When I purchase domain names, I almost never ask the owner about stats. I’ve come to find that analytics are different for parking companies and for different stat trackers. Aside from this, I don’t find stats particularly interesting to me because I am buying domain names based on quality rather than traffic and revenue.
I am often asked for a domain name’s stats when selling domain names to other domain investors. On occasion, I will share them with the potential buyer, but I usually just tell them to assume there is no traffic. Sometimes I have stats available on my parked domain names, and other times, I don’t have them available on certain domain names where I haven’t enabled Google Analytics or Stat Counter.
On the infrequent occasions that I have shared stats, I have never received a reply “oh wow, that is a lot of traffic” or anything close to that. More often than not, the potential buyer uses the stats I provided as a means of negotiating a lower price. Perhaps the buyer did think there was more traffic than there really is, but I think it can hurt a sale more than help it, unless the traffic and revenue numbers are legitimately very high.

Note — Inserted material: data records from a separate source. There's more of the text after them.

Simulation summary

Compound, Space group, System, Functional, Remark, Result
CaF2, Fm-3m, N on F's site, HSE06, -, PL band width W(300 K) for hole capture by the -1 state 0.78 eV
cubic scandia, "Ia-3, No. 206", B_O, DD-RSH-CAM, an unsure finite-size correction, PL band width W(300 K) for hole capture by the +4 state 0.71 eV
InAl7N8, Cm, "interstitial P, an ordered alloy", HSE06, a lower state may be missing; this method missed its lab check on levels, PL band width W(300 K) for electron capture by the +1 state 0.61 eV
monoclinic ZrO2, P21/c, Mn on Zr's site, DD-RSH-CAM, this method missed its lab check on levels, PL band width W(300 K) for electron capture by the -1 state 0.87 eV
Pb2ZrTiO6, R3m, Nb on Zr's site, HSE06, a charge may not be stable; this method missed its lab check on levels, PL band width W(300 K) for hole capture by the 0 state 0.64 eV
rutile titanium dioxide, "P42/mnm, No. 136", Co_i, HSE06, a lower state may be missing; this method missed its lab check on levels, PL band width W(300 K) for electron capture by the +4 state 0.61 eV
monoclinic Al7GaN8, "Cm, No. 8", "Ru_i, alloy with ordered site occupancies", HSE06, a lower state may be missing; this method missed its lab check on levels, PL band width W(300 K) for hole capture by the +1 state 0.72 eV
cubic aluminum antimonide, "F-43m, No. 216", Sn_Sb, HSE06, may be too deep; a lower state may be missing; not checked against measurements, PL band width W(300 K) for electron capture by the 0 state 0.25 eV
In3AlAs4, P-43m, "Sn on As's site, an ordered alloy", HSE06, not checked against measurements, PL band width W(300 K) for electron capture by the 0 state 0.25 eV
monoclinic Al7ScN8, "Cm, No. 8", "B_i, alloy with ordered site occupancies", DD-RSH-CAM, a lower state may be missing; this method missed its lab check on levels, PL band width W(300 K) for hole capture by the +2 state 0.81 eV
α-gallium(III) oxide, -, Fe_Ga, DD-RSH-CAM, a charge may not be stable; this method missed its lab check on levels, PL band width W(300 K) for electron capture by the +1 state 0.76 eV
tetragonal zinc orthostannate, "P4122, No. 91", Ag_Sn, DD-RSH-CAM, -, PL band width W(300 K) for electron capture by the 0 state 0.70 eV
wurtzite GaN, P63mc, Mn on Ga's site, DD-RSH-CAM, this method missed its lab check on levels, PL band width W(300 K) for electron capture by the 0 state 0.55 eV
alpha-AlF3, R-3c, interstitial Na, DD-RSH-CAM, a lower state may be missing; this method missed its lab check on levels, PL band width W(300 K) for hole capture by the 0 state 1.22 eV
tetragonal BaTiO3, P4mm, interstitial Al, DD-RSH-CAM, the perfect host is probably unstable at 0 K; a lower state may be missing; this method missed its lab check on levels, PL band width W(300 K) for hole capture by the +2 state 0.83 eV
rhombohedral indium gallium zinc oxide, "R3m, No. 160", Ba_Ga, DD-RSH-CAM, a lower state may be missing; this method missed its lab check on levels, PL band width W(300 K) for electron capture by the 0 state 0.63 eV
monoclinic hafnia, "P21/c, No. 14", K_i, DD-RSH-CAM, the carriers may be the host's own; a lower state may be missing; this method missed its lab check on levels, PL band width W(300 K) for hole capture by the 0 state 0.54 eV
α-aluminum oxide, "R-3c, No. 167", Ba_Al, DD-RSH-CAM, a lower state may be missing; this method missed its lab check on levels, PL band width W(300 K) for electron capture by the 0 state 0.87 eV
2H-molybdenum ditelluride, "P63/mmc, No. 194", Al_Mo, HSE06, not checked against measurements, PL band width W(300 K) for electron capture by the 0 state 0.22 eV
wurtzite zinc oxide, "P63mc, No. 186", P_O, DD-RSH-CAM, this method missed its lab check on levels, PL band width W(300 K) for hole capture by the -1 state 0.51 eV
h-boron nitride, -, Ti_B, DD-RSH-CAM, this method missed its lab check on levels, PL band width W(300 K) for hole capture by the 0 state 0.67 eV
zinc-blende GeSi, "F-43m, No. 216", W_Ge, HSE06, -, PL band width W(300 K) for hole capture by the -1 state 0.17 eV
HfZrO4, Cmmm, Au on Zr's site, HSE06, -, PL band width W(300 K) for hole capture by the -2 state 0.76 eV
alpha-silicon nitride, -, "La_Si, Wyckoff position 6c, coordinated by 4 N at an average distance of 1.74 Å", HSE06, not checked against measurements, PL band width W(300 K) for electron capture by the 0 state 0.73 eV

When selling to end user buyers, I am not often asked about traffic numbers. Most of the time, the buyer is looking at the domain name to either start a new website, use it in addition to the current website, own it for defensive purposes, or buy it for a future project. I am asked on occasion, but typically, this information hasn’t been used by end user prospects as a negotiation tactic (in my experience).
I like to buy and sell domain names based on the inherent keyword value of the domain name. Although having some traffic is good, I don’t look at the amount of traffic as something that would be a dealbreaker.